A long-delayed inquiry into Britain's role in Iraq's 2003 invasion found out that then prime minister Tony Blair took his country into a badly planned, woefully executed and legally questionable war.
The Chilcot report found the decision to join the US-led invasion was taken before all other options had been exhausted and on the basis of false intelligence.
The inquiry strongly criticized the UK government’s decision-making process in the run-up to the invasion.
The circumstances in which the UK decided that there was a legal basis for military action were “far from satisfactory,” it said.
Blair faced particular criticism after pledging to support US president George W. Bush the year before the invasion "whatever" happened and failing to ensure "there was a flexible, realistic and fully resourced plan".

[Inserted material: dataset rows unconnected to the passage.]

{"compound": "wurtzite GaN with Mg on 4.17% of the cation sites and Sn on 4.17% of the cation sites", "system": "stress-free, one quasi-random Ga44Mg2Sn2N48 cell", "method": "LDA", "remark": "not checked against measurements", "static permittivity perpendicular to c (at fixed strain)": 9.88, "static permittivity along c (at fixed strain)": 10.94}
{"compound": "ZrO2:Ca (Pca2₁, 3.12% cation-site substitution, 1.56% of O sites vacant for charge balance)", "system": "ε_biax = -3%, (111) film, one Zr31CaO63 SQS, monodomain, axes: 1 long, 3 along P (P = 0 in fluorite)", "method": "LDA", "remark": "not checked against measurements", "piezoelectric constant e33 [C/m²]": -3.49, "piezoelectric constant e31 [C/m²]": -0.23, "piezoelectric constant e32 [C/m²]": -2.62, "piezoelectric constant e15 [C/m²]": 0.05, "piezoelectric constant e24 [C/m²]": 0.86}
{"compound": "reactant complex of the gas-phase reaction Si(CH3)3(NHSi(CH3)3) + B(OH)(OSiH3)2 → Si(CH3)3(OB(OSiH3)2) + Si(CH3)3(NH2)", "system": "singlet; second reactant: a molecular model of boron's hydroxyl; surface modeled: silica", "method": "PW6B95-D3(BJ)//ωB97X-D3(BJ)", "remark": "not checked against measurements", "enthalpy at 298 K relative to the separated reactants [kJ/mol]": -33.1}
{"compound": "amorphous gallium-zinc oxide (1:2 Ga:Zn)", "system": "Zn atom (neighbours O at 1.89, 1.95 and 1.97 Å; nearest metal Ga at 2.55 Å; 5.38 Å from the defect) at an O vacancy holding one H (charge 0; as H on metal; the missing O was bonded to 2 Ga and 1 Zn; nearest metals Zn at 1.6 Å, Ga at 1.8 Å, Zn at 3.0 Å, Ga at 3.0 Å and Zn at 3.4 Å)", "method": "HSE06 on r2SCAN geometries", "remark": "not checked against measurements; a learned potential made the glass; the isotropic part lacks core polarization; this form is never the stable one in HSE06", "isotropic ⁶⁷Zn hyperfine coupling [MHz]": 195, "principal ⁶⁷Zn hyperfine value (smallest in size) [MHz]": 181, "principal ⁶⁷Zn hyperfine value (middle in size) [MHz]": 184, "principal ⁶⁷Zn hyperfine value (largest in size) [MHz]": 222}
{"compound": "amorphous 2:1:1 indium-gallium-zinc oxide", "system": "In atom (neighbours O at 2.11, 2.13, 2.15, 2.28, 2.29 and 2.48 Å; H at 2.03 Å; nearest metal Zn at 2.87 Å; 2.03 Å from the defect) at an O vacancy holding one H (charge 0; as H on metal; the missing O was bonded to 3 In and 1 Zn; nearest metals In at 1.8 Å, Zn at 2.1 Å, In at 2.2 Å, In at 2.4 Å and Ga at 3.3 Å)", "method": "r²SCAN", "remark": "not checked against measurements; a learned potential made the glass; it may ionize in a larger cell; this method's Ga and In couplings were 30 to 70% too small in two measured radicals; the isotropic part lacks core polarization; this form is never the stable one in HSE06", "isotropic ¹¹⁵In hyperfine coupling [MHz]": 67.0, "principal ¹¹⁵In hyperfine value (smallest in size) [MHz]": 57.0, "principal ¹¹⁵In hyperfine value (middle in size) [MHz]": 58.0, "principal ¹¹⁵In hyperfine value (largest in size) [MHz]": 86.0}
{"compound": "Mo(110) surface with a 1/2 ML (2×1) oxygen overlayer in threefold sites", "system": "surface Mo atom (bonded to 2 O and 10 Mo, and to F of the adsorbate; 1.1 Å below the adsorbate-free surface's top heavy atom) beside intact adsorbed HfF4, coverage = 0.89/nm2", "method": "PBEsol ΔSCF on r2SCAN+rVV10 geometries", "remark": "its lab check passed, but had no case like this", "core-level Mo 3d5/2 binding energy (from the Fermi level, calibrated to one measured line) [eV]": 228.27, "core-level Mo 3d5/2 binding-energy shift (relative to the substrate's own line) [eV]": 0.37}
{"compound": "amorphous indium-zinc oxide (1:5 In:Zn)", "system": "O atom (bonded to 4 Zn; 3.00 Å from the defect) (the lower in shift of 2 such) at interstitial H (charge -1; as a hydroxyl; nearest metals Zn at 2.3 Å, Zn at 2.3 Å, In at 2.5 Å, Zn at 2.6 Å and Zn at 2.6 Å)", "method": "r²SCAN", "remark": "not checked against measurements; a learned potential made the glass; it may ionize in a larger cell; metals trap two of the electrons, and in HSE06 such forms are almost never as stable as charge +1; includes a lasting rearrangement of the glass; without the cell's charged background, about 0.2 eV higher per unit of positive charge; with the core hole its sign may differ", "initial-state O 1s binding-energy shift (relative to its element's mean in the defect-free film) [eV]": -0.57, "initial-state O 1s binding-energy shift (relative to the same atom without the defect) [eV]": -0.01}
{"compound": "amorphous 4:2:3 indium-gallium-zinc oxide", "system": "O atom (bonded to 1 In and 2 Ga; 2.95 Å from the defect) at an O vacancy holding one H (charge +1; as H on metal; the missing O was bonded to 1 In, 1 Ga and 1 Zn; nearest metals Ga at 2.0 Å, Zn at 2.0 Å, In at 2.2 Å, In at 3.2 Å and In at 3.3 Å)", "method": "HSE06 on r2SCAN geometries", "remark": "such values missed their lab check; a learned potential made the glass; includes a lasting rearrangement of the glass", "quadrupole coupling C_Q of ¹⁷O [MHz]": 4.91}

Simulation summary

| Crystal | System | Theory | Remark | Result |
|---|---|---|---|---|
| decomposition of surface-bound C₂H₂ to surface-bound CHC and hydrogen adatom on Ru(101̄1) | - | harmonic transition-state theory on RPBE//rev-vdW-DF2 | - | log10(k_1/s⁻¹), forward step, T = 200 °C 7.9; log10(k_1/s⁻¹), forward step, T = 300 °C 8.9; log10(k_1/s⁻¹), forward step, T = 400 °C 9.6; log10 of the reverse rate constant in s⁻¹ at 300 °C, per site at unit coverages 6.0; log10 of the reactive sticking probability at 300 °C 0.0 |
| decomposition of surface-bound CH₂CO to surface-bound CH₂C and oxygen adatom on Mo(321) | - | harmonic transition-state theory on optB88-vdW//rev-vdW-DF2 | the same calculation in rev-vdW-DF2 missed its lab check on barriers | log10(k_1/s⁻¹), forward step, T = 200 °C 10.2; log10(k_1/s⁻¹), forward step, T = 300 °C 10.7; log10(k_1/s⁻¹), forward step, T = 400 °C 11.1; log10 of the reverse rate constant in s⁻¹ at 300 °C, per site at unit coverages -3.8; log10 of the reactive sticking probability at 300 °C 0.0 |
| MoO₂(NH₂)Cl* rearrangement to MoO₂(HCl)(NH)* over Mo/N-terminated β-Mo₂N(001) | - | harmonic transition-state theory on optB88-vdW//rev-vdW-DF2 | the same calculation in rev-vdW-DF2 missed its lab check on barriers; the program warned about an electronic state; probably too high; no saddle, and the path may rise further | log10(k_1/s⁻¹), forward step, T = 200 °C -12.5; log10(k_1/s⁻¹), forward step, T = 300 °C -7.7; log10(k_1/s⁻¹), forward step, T = 400 °C -4.3; log₁₀ of the backward rate constant k_b (s⁻¹) at 300 °C 12.9 |
| the reaction CH3OH* → CH3O* + H* on N/Ti-terminated TiN(100) | - | harmonic transition-state theory on rev-vdW-DF2 | this method missed its lab check on barriers | log10(k_1/s⁻¹), forward step, T = 200 °C 9.8; log10(k_1/s⁻¹), forward step, T = 300 °C 10.2; log10(k_1/s⁻¹), forward step, T = 400 °C 10.5; log10 of the reverse rate constant in s⁻¹ at 300 °C, per site at unit coverages 6.7; log10 of the reactive sticking probability at 300 °C -0.4 |
| the reaction RuF* → Ru* + F* on Ru/Si-terminated CsCl-type RuSi(110) | - | harmonic transition-state theory on RPBE//rev-vdW-DF2 | - | log10(k_1/s⁻¹), forward step, T = 200 °C 3.3; log10(k_1/s⁻¹), forward step, T = 300 °C 4.9; log10(k_1/s⁻¹), forward step, T = 400 °C 6.0; log10 of the reverse rate constant in s⁻¹ at 300 °C, per site at unit coverages 6.3 |
| the reaction AlClF* → AlCl* + F* on Al/Co-terminated CoAl(110) | - | harmonic transition-state theory on RPBE//rev-vdW-DF2 | - | log10(k_1/s⁻¹), forward step, T = 200 °C 6.1; log10(k_1/s⁻¹), forward step, T = 300 °C 7.2; log10(k_1/s⁻¹), forward step, T = 400 °C 8.0; log10 of the reverse rate constant in s⁻¹ at 300 °C, per site at unit coverages 11.9 |
| surface reaction NbF₅* + SiH₃* ⟶ NbF₄* + SiH₃F* on the Si-terminated NbSi₂(101̄2) slab | - | harmonic transition-state theory on RPBE//rev-vdW-DF2 | the saddle is only one stage's, and another may be higher; a lower path, on which other bonds change too, may exist; DFT didn't follow the whole path | log10 of the forward rate constant in s⁻¹ at 200 °C, per site at unit coverages 4.8; log10 of the forward rate constant in s⁻¹ at 300 °C, per site at unit coverages 6.3; log10 of the forward rate constant in s⁻¹ at 400 °C, per site at unit coverages 7.3; log10 of the reverse rate constant in s⁻¹ at 300 °C, per site at unit coverages -3.9 |
| H loss from CH₃CH₂CH₂CH* to give CH₃CH₂CH₂C* and H* on Si-terminated C49-TiSi₂(021) (a axis shortest, b axis longest) | - | harmonic transition-state theory on rev-vdW-DF2 | this method missed its lab check on barriers | log10(k_1/s⁻¹), forward step, T = 200 °C 7.4; log10(k_1/s⁻¹), forward step, T = 300 °C 8.3; log10(k_1/s⁻¹), forward step, T = 400 °C 9.1; log10 of the reverse rate constant in s⁻¹ at 300 °C, per site at unit coverages 4.5 |
| reaction SiCl2* → SiCl* + Cl* on Ni/Si-terminated NiSi(111) precovered with 3.5 Cl per nm² | cell cross-section 1.16 nm^2 | harmonic transition-state theory on rev-vdW-DF2 | this method missed its lab check on clean surfaces' barriers; the saddle has no imaginary mode on a rigid slab; the surface itself rearranges; the layer rearranges into a higher form than its reference, and a lower one may exist | log10(k_1/s⁻¹), forward step, T = 200 °C 8.2; log10(k_1/s⁻¹), forward step, T = 300 °C 8.9; log10(k_1/s⁻¹), forward step, T = 400 °C 9.4; log10 of the reverse rate constant in s⁻¹ at 300 °C, per site at unit coverages 3.8 |
| reaction of adsorbed Ti(CH₃)Cl₃ with adsorbed AlH₃ to give adsorbed Ti(CH₃)Cl₂ and adsorbed AlH₃Cl on Al-terminated γ-TiAl(110) | - | harmonic transition-state theory on RPBE//rev-vdW-DF2 | - | log10 of the forward rate constant in s⁻¹ at 200 °C, per site at unit coverages 2.2; log10 of the forward rate constant in s⁻¹ at 300 °C, per site at unit coverages 4.2; log10 of the forward rate constant in s⁻¹ at 400 °C, per site at unit coverages 5.6 |
| cleavage of hydrogen from surface-bound CH₂C(CH₂)N, with CH₂C(CH)N and H both staying adsorbed, on θ-CuAl₂(001) terminated by aluminum | - | harmonic transition-state theory on optB88-vdW//rev-vdW-DF2 | the same calculation in rev-vdW-DF2 missed its lab check on barriers; the surface itself rearranges | log10(k_1/s⁻¹), forward step, T = 200 °C -6.1; log10(k_1/s⁻¹), forward step, T = 300 °C -2.7; log10(k_1/s⁻¹), forward step, T = 400 °C -0.4; log10 of the reverse rate constant in s⁻¹ at 300 °C, per site at unit coverages 4.5 |
| cyclo[C(C)CHCHCHCH]_ad + O_ad → cyclo[C(C)CCHCHCH]_ad + OH_ad on the (111) surface of Ir | - | harmonic transition-state theory on optB88-vdW//rev-vdW-DF2 | the same calculation in rev-vdW-DF2 missed its lab check on barriers | log10 of the forward rate constant in s⁻¹ at 200 °C, per site at unit coverages -1.5; log10 of the forward rate constant in s⁻¹ at 300 °C, per site at unit coverages 1.3; log10 of the forward rate constant in s⁻¹ at 400 °C, per site at unit coverages 3.2; log10 of the reverse rate constant in s⁻¹ at 300 °C, per site at unit coverages 4.9 |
Simulation summary

[r2SCAN-D4//ωB97X-D3(BJ)] gas-phase SeH(NCO) fragmenting into Se(NCO) and atomic hydrogen (remark: not checked against measurements): bond dissociation energy at 0 K = 2.92 eV
[PBEsol on HSE06 geometries] bixbyite In2O3, Fe at the In position, charge +1, spin 2, on the In site with 6 O at a mean 2.19 Å, about C2 symmetry, nucleus: In with 6 O at 2.17 to 2.21 Å, 3.36 Å from the atom with the most spin, mean of 2 alike (remark: the isotropic part lacks core polarization): isotropic ¹¹⁵In hyperfine coupling a = 6.62 MHz, axial ¹¹⁵In hyperfine coupling b (A∥ = a + 2b) = 0.61 MHz
[ωB97M-V//ωB97X-D3(BJ)] gaseous GaBr2I, name: dibromoiodogallium: vertical ionization energy = 10.05 eV
[LDA] R-type WS2 homobilayer with AbA BcB stacking, site order: bottom to top, uppercase = anion (remark: not checked against measurements): calculated band gap = 1.34 eV
[HSE06-D3(BJ)//r2SCAN+rVV10] β-Si3N4(0001) surface with 6.0 NH2 groups and 6.0 NH groups per nm², etch step (*N)2(*NH)SiBr + HF(g) + H2O(g) → (*N)2SiBrF···*NH2 + H2O(g) (HF adding across the Si-N back bond (to *NH), with H2O as the proton's relay), computational cell spanning 1.50 nm² in the surface plane (remark: r2SCAN+rVV10 missed its lab check on barriers; other bonds change too; the product isn't quite the equation's): reverse barrier (from the adsorbed products) = 2.19 eV
[r2SCAN+rVV10] otherwise H-covered Si(001)-2×1, band of the Si-Cl stretch of Cl bonded to Si (mixed with the antisymmetric Si-C stretch of C bonded to four Si; skeletal bend at C bonded to four Si; the higher in wavenumber of 2 such; one mode per cell) at the reacting site after the step SiH2Cl2(g) → SiH2Cl* + Cl* (at the two atoms of one dimer (bare Si and bare C)), 2.4 nm² cell (remark: not checked against measurements; this method's intensities are noisy on Si and Ge, and weak ones by twofold or more; the product may have lower forms): infrared intensity (per cell, field normal to the surface) = 36 km/mol
[ωB97M-V/SMD//B3LYP-D4] Si-N cleavage reaction in the SiN_x wet etch by aqueous HF (model cluster Si(NHSiH3)(NH2)2-NHSiH3), 3 extra explicit H2O, [etchant] = 1 M, associative pathway (remark: this method missed its lab check): electronic energy of the reactant complex relative to the separated reactants = -55.2 kJ/mol, electronic energy of the first transition state relative to the separated reactants (Si-F forms) = -55.3 kJ/mol, electronic energy of the first intermediate relative to the separated reactants (adduct) = -118.8 kJ/mol, electronic energy of the second transition state relative to the separated reactants (2 H transfers) = -43.8 kJ/mol, electronic energy of the second intermediate relative to the separated reactants (adduct) = -49.5 kJ/mol, electronic energy of the third transition state relative to the separated reactants (H transfer) = -47.1 kJ/mol
[PBE0-D3(BJ)//ωB97X-D3(BJ)] gas-phase dissociative electron attachment e⁻ + Hf(NMe2)3(OMe) → Hf(NMe2)2(OMe)⁻ + NMe2 (remark: not checked against measurements): thermochemical threshold energy at 0 K = 3.77 eV
[PBEsol] N at the coincidence boundary between Ru (0001) and WC-prototype TaN (0001) terminated by Ta, one solute per 1.01 nm² of interface, lattice-matched at 16:13 surface cells with a 13.9° twist, mismatch strain of 2.2% and 2.2% taken up by TaN (remark: the same calculation in r2SCAN missed its lab check; an idealized interface, with no sites tried inside the TaN; the conductor would break within itself first): Rice-Wang change in the work of separation per solute atom (negative if embrittling) (solute on the TaN fracture surface) = -1.53 eV
[PBEsol] F on O's site in a stack of amorphous HfO2 between Ti3AlC(001) electrodes, 1.8 Å from the electrode's outer plane at interface 1, at a site bonded to 1 Al + 2 Hf, 7.2×10¹³ per cm² (remark: one site in one model; includes a wider rearrangement of the stack; not checked against measurements): formation energy at the electrode's Fermi level (against F2 molecules and O2 molecules) = 0.71 eV
[RPBE on rescaled rev-vdW-DF2 geometries] single Cu-for-Nb substitution 3.3 Å under the terminating Si plane of NbSi2(10-12) (remark: the same calculation in rev-vdW-DF2 missed its lab check on pure metals): substitution energy (Cu taken from solid Cu, Nb returned to solid Nb) = 2.69 eV, segregation energy (from the like site 4.1 Å deep, negative if this site is favored) = -0.55 eV
[RPBE//rev-vdW-DF2] AlH3* on Al-terminated RuAl(100) (remark: the same calculation in rev-vdW-DF2 missed its lab check on binding energies): harmonic free energy of adsorption at 10 Pa (200 °C) = -0.74 eV, harmonic free energy of adsorption at 10 Pa (300 °C) = -0.49 eV, harmonic free energy of adsorption at 10 Pa (400 °C) = -0.24 eV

More than 150,000 Iraqis had been killed by the time most British troops withdrew in 2009, while 179 British soldiers also lost their lives. The country remains plagued by sectarian violence.
Responding to the report in a short statement Blair insisted he had acted in Britain's "best interests".
"Whether people agree or disagree with my decision to take military action against Saddam Hussein, I took it in good faith and in what I believed to be the best interests of the country."
Unveiling the 2.6 million-word report, which took seven years to complete, inquiry chairman John Chilcot said it was "an account of an intervention which went badly wrong, with consequences to this day".
More than 100 anti-war protesters gathered outside the conference centre where the report was published, with many shouting: "Blair lied, thousands died" and "war criminal Tony Blair".